Cassie and the Lights review – family drama glows in the darkness

Thoughtful … Alex Brain, Michaela Murphy and Emily McGlynn in Cassie and the Lights at Underbelly, Edinburgh.
Thoughtful … Alex Brain, Michaela Murphy and Emily McGlynn in Cassie and the Lights at Underbelly, Edinburgh. Photograph: Murdo MacLeod/The Guardian

When Cassie and her younger sisters are on a family bowling trip, their mum goes to buy slushies and disappears. Cassie is used to her erratic behaviour and covers as usual, reassuring Tin and Kit that she’ll return any minute. Except this time she doesn’t, and Cassie has to keep up the role of parent for months not minutes. The uncertainty remains a constant.

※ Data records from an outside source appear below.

Calculations on K2PbHfTe4 (P2/m) with AM05 yield a theoretical band gap of 0.3 eV.
Calculations on WCo3Al2 (P4/mmm) (under biaxial strain of +1.5% in the (001) plane) with r²SCAN+rVV10 yield a theoretical band gap of 0.0 eV.
Calculations on ordered Cs0.5Na0.5CdP (P-3m1) with hybrid DFT (HSE06) yield a theoretical band gap of 1.0 eV.
With HSEsol, we obtain for MgHf2C (R-3m) a theoretical band gap of 0.0 eV.
With DFT-PBEsol, we obtain for FeRhNi (I4mm) a theoretical band gap of 0.0 eV.
Calculations on PtBiTe (Pmn21) with MVS yield a theoretical band gap of 0.0 eV. When PtBiTe (pyrite type) is measured, the band gap is 0 eV (a metal, no gap).
With hybrid DFT (HSE06), we obtain for ordered Rb0.5K1.5ZnAsH (Pm) (-3.6% strain along [001], no Poisson relaxation) a theoretical band gap of 2.4 eV.
With hybrid DFT (HSE06), we obtain for SiTe2 (I-42d) (+0.8% [001] uniaxial strain) a theoretical band gap of 1.8 eV.
With DD-r²SCANH, we obtain for Fr2CuAgO4 (Amm2) (+2% [100] uniaxial strain) a theoretical band gap of 3.9 eV.
Calculations on YPdAl5 (P4/mmm) (in the YNiAl5 lattice) with hybrid DFT (HSE06) yield a theoretical band gap of 0.0 eV.
With hybrid DFT (HSE06), we obtain for ordered Sn0.5Ge1.5C (Cm) (under 2 GPa pressure) a theoretical band gap of 0.0 eV.
Calculations on Sc4CN (P2/m) with hybrid DFT (HSE06) yield a theoretical band gap of 0.0 eV.
With HSE12s, we obtain for atokite (Pd3Sn) a theoretical band gap of 0.0 eV.
With evGW0@r²SCAN, we obtain for Sc2SSeTe (P21/m) a theoretical band gap of 1.8 eV.
With DFT (LDA), we obtain for ordered PbSe0.8Te0.2 (C2/m) (remark: doubtful: the gap is so narrow that the bands may be crossed or inverted) a theoretical band gap of 0.1 eV.
Calculations on AgSeO3 (P21/m) with mBEEF yield a theoretical band gap of 1.0 eV.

First-principles data

| formula | space group | functional | magnetization M [Bohr magnetons per atom] |
|---|---|---|---|
| Cs2NiPu3O12 | #166 | r2SCAN | 0.33 |
| VFe3Ir12 | #123 | r2SCAN | 0.00 |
1. CaMgP (I4/mmm), (100) surface, 4.1 Å film: r2SCAN+D4 electron affinity (EA) 2.50 eV
2. α-MnO₂, (110) slab, slab thickness = 6.9 Å: HISS (remark: not the ground state) electron affinity (EA) 6.94 eV [measured: MnO2 (β, P42/mnm): electron affinity = 5.29 eV (pyrolytic, n-type, high vacuum after heat treatment)]
3. trigonal ordered Ga₀.₅Al₀.₅P₀.₇₅As₀.₂₅ (P3m1), (112̄0) slab, slab thickness = 5.8 Å: r2SCAN+D4 electron affinity (EA) 4.45 eV
4. monoclinic Ba₃NF₃ (P2₁/m), (010) slab, slab thickness = 10.0 Å: LDA electron affinity (EA) 0.56 eV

Computed values

[r2SCAN] La2Ni4GaAl (space group P-3m1): volume = 18 Å³ per atom
[r2SCAN] Sr2CuAu4Al3 (space group P-4m2): elastic constant (C11) = 115 GPa, elastic constant (C12) = 51.3 GPa, elastic constant (C13) = 76.8 GPa, elastic constant (C33) = 98.7 GPa, elastic constant (C44) = 23.8 GPa, elastic constant (C66) = 14.7 GPa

Q: What does LDA give for Sr$_4$Te$_2$Br$_3$Cl [Cm, #8] (remark: doubtful: it includes the strain energy of another functional's geometry)?
A: The E$_{mix}$ (ref. Sr$_2$TeBr$_2$ and Sr$_2$TeCl$_2$, both P$\bar{3}$m1) is 3.357 meV per atom.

Calculated properties

oxygen-vacancy–chlorine complex near the interface of an amorphous SiO₂ film on amorphous InGaZnO₄ (distance from interface 1 into the amorphous SiO₂: 0.3 Å) was studied in HSE06 (remark: one site in one model; a nearby site is lower; a lower state of another sort isn't counted; not checked against measurements), where its passivation reaction energy (negative if exothermic) exchanging atoms with Cl2 molecules (Fermi level at mid-gap of amorphous InGaZnO4) equals -0.46 eV and its passivation reaction energy (negative if exothermic) from HCl, releasing 1/2 H2 (Fermi level at mid-gap of amorphous InGaZnO4) equals 0.52 eV.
Simulation summary

amorphous SiO2 film surface with an areal OH density of 4.1/nm², imidazole adsorbed, 1.45 nm² cell by optB88-vdW//r²SCAN+rVV10 (remark: not checked against measurements; one patch of a glass that a learned potential made; the slab has a lower form) => molecular adsorption energy, E(surface + molecule) − E(surface) − E(molecule) -1.43 eV
amorphous HfO2 film surface with an areal OH density of 6.7/nm², tetrakis(dimethylamido)hafnium adsorbed on a full inhibitor layer of methanethiol (bound by MeSH + OH* → CH3S* + H2O; 3.3 per nm²), 1.19 nm² cell by optB88-vdW//r²SCAN+rVV10 (remark: not checked against measurements; one patch of a glass that a learned potential made) => molecular adsorption energy, E(surface + molecule) − E(surface) − E(molecule) -1.29 eV
bare Ru(0001), tetrakis(ethylmethylamido)hafnium adsorbed on a full inhibitor layer of aniline (bound by aniline → C6H6N* + ½ H2; 1.9 per nm²), less one molecule per cell,, 1.57 nm² cell by optB88-vdW//r²SCAN+rVV10 (remark: not checked against measurements) => molecular adsorption energy, E(surface + molecule) − E(surface) − E(molecule) -2.41 eV
clean Mo(110), triethylaluminium adsorbed on a full inhibitor layer of (dimethylamino)trimethylsilane (bound by SiMe3(NMe2) → SiC5H14N* + ½ H2; 2.0 per nm²), 1.54 nm² cell by rev-vdW-DF2//r²SCAN+rVV10 (remark: not checked against measurements; the inhibitors move aside, over an unknown barrier) => molecular adsorption energy, E(surface + molecule) − E(surface) − E(molecule) -1.13 eV
amorphous Si3N4 film surface with NH2 and NH site densities of 4.3 and 4.3 nm⁻², respectively, RuO4 adsorbed on a full inhibitor layer of butylamine (bound by BuNH2 → C4H11N*; 1.7 per nm²), 1.16 nm² cell by HSE06-D3(BJ)//r²SCAN+rVV10 (remark: not checked against measurements; one patch of a glass that a learned potential made; the adsorbed precursor is ionized, so this holds only at about one per cell; the slab has a lower form) => molecular adsorption energy, E(surface + molecule) − E(surface) − E(molecule) -1.08 eV
bare TiN(100), hexanethiol adsorbed, 1.16 nm² cell by rev-vdW-DF2//r²SCAN+rVV10 (remark: not checked against measurements; crowded by its periodic images) => molecular adsorption energy, E(surface + molecule) − E(surface) − E(molecule) -1.12 eV
clean W(110), HfCl4 adsorbed on a full inhibitor layer of butanethiol (bound by BuSH → C4H9* + S* + ½ H2; 2.7 per nm²), less one molecule per cell,, 1.48 nm² cell by rev-vdW-DF2//r²SCAN+rVV10 (remark: not checked against measurements) => molecular adsorption energy, E(surface + molecule) − E(surface) − E(molecule) -1.88 eV
amorphous Ta2O5 film surface with an areal OH density of 4.7/nm², HfCl4 adsorbed on a full inhibitor layer of aniline (bound by aniline + OH* → C6H6N* + H2O; 3.9 per nm²), less one molecule per cell,, 1.27 nm² cell by optB88-vdW//r²SCAN+rVV10 (remark: not checked against measurements; one patch of a glass that a learned potential made; the slab has a lower form) => molecular adsorption energy, E(surface + molecule) − E(surface) − E(molecule) -1.13 eV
First-principles data

- BaHfF6 (Fm-3m, #225): HSE06 hybrid DFT calculated energy band gap 9.11 eV
- KMo2Cl7 (C2): r2SCAN meta-GGA E_f -1.42 eV atom⁻¹
- Na3ScI2Br4 (P2_1/c, #14): r2SCAN+rVV10 magnetization M 0.00 μ_B/atom
- CeAlSi (I4_1md, #109): r2SCAN meta-GGA crystal density 4.91 g/cc, decomposition energy (negative if stable) -68 meV/atom, cohesive energy of the solid 4.77 eV atom⁻¹, total DOS at the Fermi energy 0.15 per eV per atom
- AgMn2Te4 (Fd-3m, #227): r2SCAN meta-GGA crystal density 6.21 g/cc, decomposition energy (negative if stable) 2 meV/atom, cohesive energy of the solid 2.99 eV atom⁻¹, total DOS at the Fermi energy 0.43 per eV per atom
- CuPt-type Ga2SbAs: r2SCAN+rVV10 magnetization M 0.00 μ_B/atom
- Li2CO3 (Cmc2_1, #36): r2SCAN0 calculated energy band gap 8.62 eV [lab value: Li2CO3 (C2/c): optical gap 7.5 eV (roughly, between 7.1 and 7.6 eV by the onset's assumed shape, at 295 K, by reflection electron energy loss spectroscopy)]
- Pa3Rh3Sb4 (I-43d, #220): r2SCAN+rVV10 average volume per atom 21.9 Å3/atom
- kesterite Cu2ZnGeS4: r2SCAN meta-GGA magnetization M 0.00 μ_B/atom
- Na3Ag2V3F22 (P-1): r2SCAN+U+rVV10 magnetization M 0.00 μ_B/atom
- Fe2RuCl6 (P-1, #2): r2SCAN+rVV10 crystal density 3.84 g/cc, decomposition energy (negative if stable) 41 meV/atom, cohesive energy of the solid 3.70 eV atom⁻¹
- (NS2)(AsF6) (C2/m, #12): r2SCAN+D4 E_f -1.53 eV atom⁻¹ [lab value: (NS2)(AsF6) (phase not stated): formation enthalpy -1413.8 kJ/mol (298 K, fluorine reaction calorimetry)]
- TiMn5Cu3Sn (Cm, #8): r2SCAN+rVV10 calculated energy band gap 0.00 eV
- PaFe2P2 (I4/mmm, #139): r2SCAN meta-GGA shear modulus μ 138.2 GPa
- Rb2LiLuCl6 (Fm-3m, #225): DFT (PBE) E_f -2.12 eV atom⁻¹
- RbFe2F7 (P-62m): r2SCAN+U crystal density 1.19 g/cc, decomposition energy (negative if stable) 369 meV/atom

Simulation summary

crystal	symmetry	case	functional	remark	result
isolated ZnO(11-20) slab of 5 cation planes built from the P6_3mc wurtzite phase	-	bare	r²SCAN+rVV10	not checked against measurements	mean bond length of O bound to 3 cations (at the surface) 1.89 Å; mean Bader charge of O bound to 3 cations (at the surface) -1.21 e
rhombohedral Bi2Te3	R-3m	Cr on Bi's site	HSE	this method missed its lab check on levels	zero phonon line (hole capture at charge -1) 0.56 eV; relaxation energy (hole capture at charge -1) 0.36 eV; mean phonon energy (hole capture at charge -1) 10 meV; lower bound on the Huang Rhys factor (hole capture at charge -1) 37.0; classical barrier to nonradiative capture (hole capture at charge -1) 0.03 eV
gallium mononitride	-	Rh-for-Ga substitution, net spin 1 μB at charge +1 and 2 μB at charge 0	DD-r²SCAN + one-dimensional multiphonon theory with HSE06 coupling	from an extrapolated curve; such values missed their lab check badly, and real capture can be far faster	direct multiphonon capture cross-section at 300 K (hole capture at charge 0) 2e-18 cm²
an antiparallel bilayer of ZrSe2 in AbC AcB stacking	-	under a vertical pressure of 1 GPa, sites lettered from the bottom, anions in capitals	rev-vdW-DF2	not checked against measurements	valence band maximum relative to the vacuum above -5.655 eV; conduction band minimum relative to the vacuum above -5.330 eV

DFT results

| formula | space group | system | method | remark | computed smallest direct gap [eV] | observed |
|---|---|---|---|---|---|---|
| Al3P2As | Imm2 | -2.25% uniaxial strain along [001], other dimensions held | GGA-PBEsol | - | 1.407 | - |
| cubic perovskite BaSnO3 | - | P4mm symmetry prior to optimization | GW (G0W0@PBE) | - | 2.525 | smallest direct gap 3.1 eV (cubic perovskite, single crystal, optical transmission) |
| Ta2O5 | P2_1/m | - | GGA-PBE | - | 3.228 | Ta2O5 (Amm2): band gap 4.0 eV (powder, diffuse reflectance) |
| ordered Cd0.25Hg0.25Zn0.5S | P3m1 | under biaxial strain of +2.4% in the (0001) plane | PBEsol0 | - | 2.168 | - |
| TiO2-II | Pbcn | [001] axis strained by -1.5%, remaining dimensions unchanged | GFN1-xTB (tight binding) | - | 2.047 | unstrained TiO2 (anatase, I41/amd): smallest direct gap 3.5 eV |
| Na3AgO | Pm-3m | under biaxial strain of -1.6% in the (001) plane | GGA-PBEsol | - | 0.551 | - |
| HfPtS4 | P2/m | under biaxial strain of -0.75% in the (100) plane | GW (G0W0@PBE) | - | 1.479 | - |
| cubic BaTiO3 | Pm-3m | +1.5% uniaxial strain along [001] | r²SCAN | - | 2.400 | unstrained BaTiO3 (Pm-3m): band gap 3.41 eV (thermal gap from high-temperature equilibrium conductivity (above 600 C), conductivity minimum vs PO2) |
| ordered Ga0.5Al0.5As | P3m1 | - | LDA | - | 0.990 | - |
| wurtzite AlN | P6_3mc | - | revPBE | - | 4.001 | band gap 6.2 eV (2H, direct) |
| ordered Hf0.25Zr0.75O2 | C222 | - | HSEsol | - | 5.577 | - |
| 1T-SnSe2 | - | - | revPBE+D3(BJ) | doubtful: the gap is so narrow that the bands may be crossed or inverted | 0.594 | smallest direct gap 1.97 eV (CdI2 type, single crystal, 77 K, allowed direct transitions, optical absorption edge) |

Task: estimate the HSE12s result for a (101)-oriented RhLaAsF surface (space group No. 129) (d_slab = 3.6 Å).
Answer: theoretical electronic band gap 0.32 eV

Q: What does HSE give for a (10-10)-oriented Cu2CaGe surface (space group No. 194) (d_slab = 7.1 Å)?
A: The theoretical electronic band gap is 0.00 eV.

Task: estimate the DFT-LDA result for a (10-10)-oriented film of Cu2Ti (~7 Å thick, outermost Cu replaced by Ir).
Answer: theoretical electronic band gap 0.00 eV

Task: estimate the B3LYP result for Cu3CaSiGe3O12 (space group No. 148).
Answer: theoretical electronic band gap 4.02 eV

Task: estimate the r²SCAN result for PtTaSi (space group No. 216).
Answer: theoretical electronic band gap 0.00 eV

Q: What does TASK give for TlAlMo2O8 (space group P-3m1)?
A: The theoretical electronic band gap is 4.78 eV.

Task: estimate the HSE result for a (001)-oriented Ag2Pt surface (space group No. 10) (d_slab = 12.3 Å).
Answer: theoretical electronic band gap 0.00 eV

Q: What does HSE12s give for the (010) surface of Zr2Ru3PdSi3 (space group Amm2) (21.7 Å film)?
A: The theoretical electronic band gap is 0.00 eV.

Q: What does DD-RSH-CAM give for AlMg2NaSe4 (space group No. 121)?
A: The theoretical electronic band gap is 4.16 eV.

Q: What does HSE give for a (100)-oriented TiNaK2OF5 surface (space group No. 107) (d_slab = 5.9 Å)?
A: The theoretical electronic band gap is 6.44 eV.

Task: estimate the DFT-LDA result for Cu2HfS3 (space group C2/m).
Answer: theoretical electronic band gap 0.61 eV

Task: estimate the HISS result for a (11-20)-oriented film of BiSnNi (slab thickness of about 8 Å, indexed in the ordered cell, Sn atoms nearest the surface replaced with In).
Answer: theoretical electronic band gap 0.00 eV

{"compound": "Cr1 Fe1 Ni2", "space_group": "P4/mmm", "system": "double counting: fixed, kelvin: 600", "method": "PBEsol+DMFT at 600 K with a fixed double counting, paramagnetic", "paramagnetic DMFT band gap [eV]": 0.0, "DMFT persistent local moment [Bohr magnetons]": 2.1, "DMFT local moment μ_loc (instantaneous) [Bohr magnetons]": 2.86}
{"compound": "K2NiF4-type K2MgF4", "method": "r²SCAN+rVV10", "total magnetic moment per atom [μB/atom]": 0.0}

Simulation summary

| Formula | Space group | Theory | Average atomic basin volume of barium from Bader analysis [Å³] | Average atomic basin volume of lanthanum from Bader analysis [Å³] | Average atomic basin volume of cobalt from Bader analysis [Å³] | Average atomic basin volume of oxygen from Bader analysis [Å³] |
|---|---|---|---|---|---|---|
| Ba2La2Co4O11 | P2/m | r2SCAN+U | 21.3 | 17.0 | 8.4 | 12.0 |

When polar Pca2₁ orthorhombic ZrO2 ((101)-oriented film, -3% biaxial strain) is calculated with r²SCAN+rVV10, the effective coordination of Zr atoms is 6.7, the average bond length of Zr is 2.125 Å, the effective coordination of O atoms is 3.4 and the average bond length of O is 2.123 Å.
We ran r²SCAN+rVV10 on CaZrO3 with the perovskite structure ((001)-oriented film under +1% biaxial strain, space group P21/m) (remark: not checked against measurements) and found that its Zr-site ECoN is 6, its greatest distance of any Zr atom from its ideal site is 0.00 Å and its greatest distance of any O atom from its ideal site is 0.64 Å.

[the RPA on formation and cohesion (on r2SCAN's orbitals)] hexagonal BaPd (space group P63/mmc, No. 194): compound formation energy from RPA total energies = -0.56 eV per atom, cohesive energy E_coh from ACFDT-RPA = 3.24 eV per atom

DFT results

According to DFT (r2SCAN), BiNd₂O (P4/nmm) has an electron-phonon resistivity at 300 K of 47.1 micro-ohm cm. At the DFT (r2SCAN) level, Pt₃Re₄ (P-3m1) shows an electron-phonon resistivity at 300 K of 30.1 micro-ohm cm. According to DFT (r2SCAN), AuCdPd₂ (P4/mmm) has an electron-phonon resistivity at 300 K of 2.7 micro-ohm cm. At the DFT (r2SCAN) level, Ag₅Au₂C₂Ti₃ (P-3m1) shows an electron-phonon resistivity at 300 K of 10.7 micro-ohm cm. At the DFT (r2SCAN) level, Sc6ZrN7 (C2/m) shows an electron-phonon resistivity at 300 K of 13.8 micro-ohm cm. At the DFT (r2SCAN) level, LiAu4 (I4/m) shows an electron-phonon resistivity at 300 K of 6.6 micro-ohm cm. At the DFT (r2SCAN) level, Cu₃InS₄ (I-42m) shows an electron-phonon resistivity at 300 K of 28.7 micro-ohm cm. According to DFT (r2SCAN), BBeTi (P6₃/mmc) has an electron-phonon resistivity at 300 K of 14.0 micro-ohm cm.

Alex Howarth, directing and designing his own drama for the company Patch of Blue, stages this episode as a play within the play. That it’s told with a sock puppet, a cuddly toy and Mr Potato Head, with the neon bowling alley popping up inside a suitcase, reveals a lot about his production’s homemade quality. On a set framed by a sheet and a washing line of clothes, this show authentically springs from the children’s sticky-fingered world. You sense the ice-cream dribbles and the Pritt Stick residue on Kit’s forehead from a school experiment gone awry.

With extremely affecting, delineated performances, Alex Brain (Cassie), Michaela Murphy (Tin) and Emily McGlynn (Kit) guide us gently through the story as seen from each child’s perspective. Kit, the youngest, focuses on the presents Mum might bring back from her “holiday”; Cassie sidelines her teenage dreams and shifts straight into multitasking middle age.

Cassie and the Lights is designed and directed by playwright Alex Howarth.
Cassie and the Lights is designed and directed by playwright Alex Howarth. Photograph: Murdo MacLeod/The Guardian

The adult characters are either heard in voiceover (for social workers and foster carers Mark and Alice) or, most powerfully, represented by the audience (when Cassie makes the case to us that she should become her sisters’ legal guardian). We are directly asked for our own notions of what makes a family. Mark and Alice are kind even if their house doesn’t smell like the girls’ own; Cassie knows her sisters inside out but is it fair on her that she should take full responsibility for them? Repeatedly, the play asks: what is enough for one person? And what is too much?

This difficult material, taken from true stories, is handled with off-centre humour. Mark “thinks Ariana Grande is something you get at Starbucks”; Kit lets an audience member wear her frog hat during an upsetting scene. Ellie and Imogen Mason’s electronic music, played live, heightens the lighting design by Rachel Sampley. A constellation of sources capture the glow of sisterly support while also (at one point literally) catching them in the headlights.

The script’s potent metaphor of the trinary star system could afford not to be repeated at the end but this is a thoughtful, warm, hugely moving hour that will leave you wanting to call whomever it is you think of as family.